I’ve been criticized, and criticized myself, for being nostalgic. And fairly so, I ruminate on the past, the good I saw there, often to my detriment. But there is a feeling I have, welling up in me, an indescribable want, that I feel in the memory of my own past. It bubbles up to the surface, and I want to shout it’s name from the rooftops but nothing comes out. It remains brimming just beneath the surface; inconsolable desire. I have no desire to get rid of it either, because of the delicious anticipation that builds before a long hoped for desire is fulfilled. There is no word for what it is that I want for so desperately, which makes me trust Lewis in the matter all the more. It is a longing for something that I haven’t yet had, but see evidence of all around me. It’s funny how experience and the “beauty” which he talks about are the things that can reduce me to the happiest tears, and yet it is only a glimmer of what is to come.

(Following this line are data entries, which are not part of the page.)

{"formula": "SrTeMoO7", "sg": "P21/c", "case": "temperature: 300", "xc": "ML-DFT (r2SCAN)", "mean lattice thermal conductivity with one isotope of each element at 300 K by the Boltzmann equation in r2SCAN [W/(m K)]": 1.5}
{"formula": "Pb12O17", "sg": "P-1", "xc": "ML-DFT (r2SCAN)", "mean lattice thermal conductivity with one isotope of each element at 300 K by the Boltzmann equation in r2SCAN [W/(m K)]": 1.0}
{"formula": "Rb6W2O9", "sg": "I4/m", "xc": "ML-DFT (r2SCAN)", "mean lattice thermal conductivity with one isotope of each element at 300 K by the Boltzmann equation in r2SCAN [W/(m K)]": 0.5}
{"formula": "RhSbSe4", "sg": "P-1", "case": "temperature: 300", "xc": "ML-r2SCAN+rVV10", "mean lattice thermal conductivity with one isotope of each element at 300 K by the Boltzmann equation in r2SCAN [W/(m K)]": 4}
{"formula": "PO(OH)", "sg": "Cmc21", "case": "at 300 K", "xc": "ML-r2SCAN+U+rVV10", "isotopically pure lattice thermal conductivity [W/(m K)]": 4}
{"formula": "LaInTe2", "sg": "R3m", "xc": "ML-DFT (r2SCAN)", "mean lattice thermal conductivity with one isotope of each element at 300 K by the Boltzmann equation in r2SCAN [W/(m K)]": 0.9}
{"formula": "FrAg2CuSe2", "sg": "C2/m", "xc": "ML-r2SCAN+rVV10", "mean lattice thermal conductivity with one isotope of each element at 300 K by the Boltzmann equation in r2SCAN [W/(m K)]": 0.5}
{"formula": "Sr3Sc2P4", "sg": "Pnnm", "case": "at 300 K", "xc": "ML-r2SCAN+rVV10", "isotopically pure lattice thermal conductivity [W/(m K)]": 2.9}
{"formula": "UW3N8O32", "sg": "P2", "case": "at 300 K", "xc": "ML-r2SCAN+rVV10", "isotopically pure lattice thermal conductivity [W/(m K)]": 0.8}
{"formula": "Rb4In2Te5", "sg": "P-1", "xc": "ML-DFT (r2SCAN)", "mean lattice thermal conductivity with one isotope of each element at 300 K by the Boltzmann equation in r2SCAN [W/(m K)]": 0.29}
{"formula": "KNa4Ca4V4O16F", "sg": "I-4", "case": "at 300 K", "xc": "ML-DFT (r2SCAN)", "isotopically pure lattice thermal conductivity [W/(m K)]": 1.4}
{"formula": "Zn4SiGe3Te4O24", "sg": "P4/nmm", "xc": "ML-DFT (r2SCAN)", "mean lattice thermal conductivity with one isotope of each element at 300 K by the Boltzmann equation in r2SCAN [W/(m K)]": 8}
{"formula": "Ca23MgHf4O32", "sg": "Cmmm", "case": "temperature: 300", "xc": "ML-DFT (r2SCAN)", "mean lattice thermal conductivity with one isotope of each element at 300 K by the Boltzmann equation in r2SCAN [W/(m K)]": 7}
{"formula": "ZnSrTe2", "sg": "R3m", "case": "temperature: 300", "xc": "ML-r2SCAN+rVV10", "mean lattice thermal conductivity with one isotope of each element at 300 K by the Boltzmann equation in r2SCAN [W/(m K)]": 2.1}
{"formula": "AlO(NO3)", "sg": "P63", "xc": "ML-r2SCAN+rVV10", "mean lattice thermal conductivity with one isotope of each element at 300 K by the Boltzmann equation in r2SCAN [W/(m K)]": 2.0}
{"formula": "AgGeAsO5", "sg": "C2/c", "case": "at 300 K", "xc": "ML-DFT (r2SCAN)", "isotopically pure lattice thermal conductivity [W/(m K)]": 4}
{"formula": "In2CS", "sg": "I-42d", "xc": "ML-DFT (r2SCAN)", "mean lattice thermal conductivity with one isotope of each element at 300 K by the Boltzmann equation in r2SCAN [W/(m K)]": 18}
{"formula": "Ga2Al3B3O12", "sg": "P21/c", "case": "at 300 K", "xc": "ML-DFT (r2SCAN)", "isotopically pure lattice thermal conductivity [W/(m K)]": 14}
{"formula": "TlBC4N4", "sg": "I41/a", "xc": "ML-DFT (r2SCAN)", "mean lattice thermal conductivity with one isotope of each element at 300 K by the Boltzmann equation in r2SCAN [W/(m K)]": 0.8}
{"formula": "Cd6SnSe4S4", "sg": "P21/c", "xc": "ML-r2SCAN+rVV10", "mean lattice thermal conductivity with one isotope of each element at 300 K by the Boltzmann equation in r2SCAN [W/(m K)]": 1.8}
{"formula": "CdMn5Se6", "sg": "C2/m", "case": "at 300 K", "xc": "ML-DFT (r2SCAN)", "isotopically pure lattice thermal conductivity [W/(m K)]": 2.1}
{"formula": "TiV3O8", "sg": "P1", "case": "at 300 K", "xc": "ML-r2SCAN+U", "isotopically pure lattice thermal conductivity [W/(m K)]": 8}
{"formula": "Zn4TeS3", "sg": "P-1", "xc": "ML-r2SCAN+rVV10", "mean lattice thermal conductivity with one isotope of each element at 300 K by the Boltzmann equation in r2SCAN [W/(m K)]": 10}
{"formula": "ScGeSe3", "sg": "R-3", "xc": "ML-DFT (r2SCAN)", "mean lattice thermal conductivity with one isotope of each element at 300 K by the Boltzmann equation in r2SCAN [W/(m K)]": 6}
{"formula": "KBeAlAs2", "sg": "P21/c", "xc": "ML-DFT (r2SCAN)", "mean lattice thermal conductivity with one isotope of each element at 300 K by the Boltzmann equation in r2SCAN [W/(m K)]": 5}
{"formula": "Ac(BH4)3", "sg": "Fm-3c", "case": "at 300 K", "xc": "ML-DFT (r2SCAN)", "isotopically pure lattice thermal conductivity [W/(m K)]": 3.0}
{"formula": "Sr3Si2O7", "sg": "P21/c", "case": "at 300 K", "xc": "ML-DFT (r2SCAN)", "isotopically pure lattice thermal conductivity [W/(m K)]": 1.4}
{"formula": "MnCaTi2Ge2O10", "sg": "P21", "xc": "ML-DFT (r2SCAN)", "mean lattice thermal conductivity with one isotope of each element at 300 K by the Boltzmann equation in r2SCAN [W/(m K)]": 4}
{"formula": "Cs4CuGaTe4", "sg": "P-1", "case": "temperature: 300", "xc": "ML-r2SCAN+rVV10", "mean lattice thermal conductivity with one isotope of each element at 300 K by the Boltzmann equation in r2SCAN [W/(m K)]": 0.27}
{"formula": "PbYO(BO3)", "sg": "Pnma", "case": "at 300 K", "xc": "ML-DFT (r2SCAN)", "isotopically pure lattice thermal conductivity [W/(m K)]": 2.5}
{"formula": "Ba3Fe2MoO9", "sg": "P-3m1", "case": "at 300 K", "xc": "ML-r2SCAN+U", "isotopically pure lattice thermal conductivity [W/(m K)]": 4}
{"formula": "Sr2Al2O5", "sg": "Pnma", "case": "at 300 K", "xc": "ML-r2SCAN+U", "isotopically pure lattice thermal conductivity [W/(m K)]": 4}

Sometimes I can feel the nostalgia building even as the moment itself is happening. There may be nothing particularly incredible about the experience itself, but I just know that I will remember it in an amazing way. It’s an out of body experience, as I watch what is happening in a detached but incredibly poetic way. “What he remembered would turnout itself a remembering.” I think I experience that in real time. I am literally remembering what is happening, as it is happening. Does that sounds crazy? I think it does. It’s often painful for me to try and enjoy the experiences and time with people that I have, when I can so clearly see and physically feel it being dragged away into the elusive past the very moment it happens. The constant awareness that what has just happened will never be again.

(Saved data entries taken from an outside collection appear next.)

Neural-network predictions for possibly hypothetical materials (not calculations):

Y$_{9}$Ga$_{12}$Fe$_{4}$Pt$_{3}$Au$_{28}$(11$\bar{2}$0) surface [P3m1, no. 156] by ML-r2SCAN meta-GGA => adsorption energy of OOH calculated with the r²SCAN functional 2.23 eV
calcium-tantalum-copper amorphous alloy (76 at.% Ca, 16 at.% Ta and 8 at.% Cu) by ML-r2SCAN meta-GGA (remark: a learned potential made the glass) => mass density (ρ) 2.78 g/cc
MgSi2Al2O8 [P-1], (010) surface by ML-r2SCAN+rVV10 => ionization potential 7.39 eV
junction between In$_{0.5}$Ga$_{0.5}$As$_{0.9375}$Sb$_{0.0625}$ and GaSb, pseudomorphic on GaSb(001) by ML-HSE06 + SOC (remark: this method failed a lab check) => conduction-band offset (GaSb minus In$_{0.5}$Ga$_{0.5}$As$_{0.9375}$Sb$_{0.0625}$) 0.82 eV
Pt3Sn(111) on KMgF3(110) (cubic perovskite structure) by ML-r2SCAN+rVV10 (remark: this method failed a lab check) => ideal work of separation 0.51 J m⁻²
K6CoS4 [P63mc] by ML-r2SCAN+rVV10 => hole effective mass m$_{h}$* 19.7 mₑ
amorphous Si76Sc18Ta6 oxynitride with 18% N by ML-r2SCAN meta-GGA (remark: a learned potential made the glass) => E$_{form}$ -2.64 eV atom⁻¹
TlSiClO$_{3}$F(012) surface [P1, no. 1], from the bulk band edges by ML-r2SCAN meta-GGA => ionization potential 7.68 eV
Na$_{2}$PbS$_{2}$ [C2/c, no. 15] by an ML model of an optimally tuned hybrid with spin-orbit coupling => predicted band-gap energy 2.68 eV
Pnma MoO3(100) on Cmcm ScGe2(010) by ML-r2SCAN+rVV10 (remark: this method failed a lab check) => ideal work of separation 2.44 J m⁻²
Li2Ti2VN5 [Cc], neutral N vacancy, N-rich by ML-r2SCAN meta-GGA => energy of formation 1.72 eV
I4$_{1}$md NbAs(001) on F$\bar{4}$3m ZnSe(110) by ML-r2SCAN+rVV10 with HSE06 band edges (remark: this method failed a lab check) => Φ$_{Bn}$ 0.71 eV
R$\bar{3}$m PtCoO$_{2}$(0001) on 4H SiC(0001)A by ML-r2SCAN+rVV10 with HSE06 band edges (remark: this method failed a lab check) => Φ$_{Bn}$ 1.85 eV
SrZn$_{5}$ [P6/mmm, no. 191], neutral strontium vacancy (V$_{\mathrm{Sr}}$), Sr-rich by ML-r2SCAN meta-GGA => energy of formation 2.46 eV
amorphous Si52Ta22Al20Sr6 oxide by ML-r2SCAN meta-GGA (remark: a learned potential made the glass) => E$_{form}$ -2.99 eV atom⁻¹
KNa3Hg4 [Pmma], (001) surface by ML-r2SCAN meta-GGA => surface energy per unit area 0.26 J m⁻²
MgTiPt$_{2}$ [P4/mmm, no. 123] by ML-r2SCAN meta-GGA => Drude plasma energy ħΩ_p 5.12 eV
amorphous aluminum-silicon-tellurium-selenium (7 at.% Al, 11 at.% Si, 54 at.% Te and 28 at.% Se) by ML-r2SCAN with HSE06's shift (remark: a learned potential made the glass; this method failed a lab check) => predicted Tauc gap energy E$_{T}$ 0.85 eV
Zr$_{2}$NiCoGa$_{2}$ [Cmcm, no. 63] by ML-r2SCAN meta-GGA (remark: without LO-TO splitting) => maximum zone-center phonon frequency (no LO-TO splitting) 275 cm^-1
Ni(111)–PbO(001) (litharge structure) interface by ML-r2SCAN+rVV10 (remark: this method failed a lab check) => ideal work of separation 0.97 J m⁻²
La8Hf5TiFe5Cu2 [Amm2], (104) surface by ML-r2SCAN meta-GGA => electron work function 2.95 eV
TlCoYCl$_{6}$ [C2, no. 5] by ML-r2SCAN+U+rVV10 => hole effective mass m$_{h}$* 2.41 mₑ
amorphous Hf51Sc21Ni20Si8 oxide by ML-r2SCAN with HSE06's shift (remark: a learned potential made the glass; this method failed a lab check) => predicted Tauc gap energy E$_{T}$ 5.01 eV
a-Hf$_{29.7}$Ca$_{2.4}$Si$_{2}$O$_{65.9}$ by ML-r2SCAN+rVV10 (remark: a learned potential made the glass) => modulus of elasticity 139 GPa
film of Fm$\bar{3}$m Na$_{2}$Te(111) on P4$_{2}$/mnm SnO$_{2}$(101) by ML-r2SCAN+rVV10 with HSE06 band edges => valence-band offset (Na$_{2}$Te minus SnO$_{2}$) 2.03 eV
CsKSb$_{2}$Cl$_{2}$F$_{6}$ [Pbca, no. 61] by ML-r2SCAN meta-GGA (remark: without LO-TO splitting) => maximum zone-center phonon frequency (no LO-TO splitting) 577 cm^-1
RbY$_{3}$Al$_{2}$Si$_{20}$ [P$\bar{3}$m1, no. 164] by ML-r2SCAN meta-GGA => G 49 GPa
Cs8Na8Hg8Te7Se [P-4] by ML-G0W0 with spin-orbit coupling => predicted band-gap energy 2.20 eV
Mn$_{3}$Cr$_{3}$W$_{2}$O$_{16}$ [Pmma, no. 51] by ML-r2SCAN+U (remark: without LO-TO splitting) => maximum zone-center phonon frequency (no LO-TO splitting) 871 cm^-1
Ta$_{2}$Se contact to monolayer α-In$_{2}$Se$_{3}$ (tetrahedral In down) by ML-r2SCAN+rVV10 with HSE06 band edges (remark: this method failed a lab check) => Φ$_{Bn}$ 0.13 eV
CaAg$_{6}$Ga$_{4}$(0001) surface [P$\bar{6}$m2, no. 187] by ML-r2SCAN meta-GGA => electron work function 3.62 eV
Ca$_{2}$Ni$_{3}$LiSi$_{4}$ [P$\bar{4}$m2, no. 115] by ML-r2SCAN meta-GGA => Drude plasma energy ħΩ_p 4.84 eV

The pain of all this used to prompt me to try and recreate moments. I would go back to place just to try and find that feeling again, only to be disappointed that it had gone, or was distorted and changed. I would sit and bask in memories, as if the memory of a good time was as pleasurable as the time itself. I found it all to be futile, a chasing after the wind. These days I try to find pleasure in this oddity of mine in knowing that God has, for some reason, given me the ability to see the tapestry He is weaving from a different and unique angle. I see it as a blessing to sometimes not be caught up in the threads, or unaware of the tapestry being weaved, but to see the snippets of conversation, the little looks people give each other, the easy laughter of a friend, even the enjoyment of a breeze or good meal, as golden threads peaking through this incredible tapestry. A tapestry we will only see realized in fullness in His kingdom.
“For now we see in a mirror darkly, but then face to face. Now I know in part, then I shall know fully, even as I have been fully known.”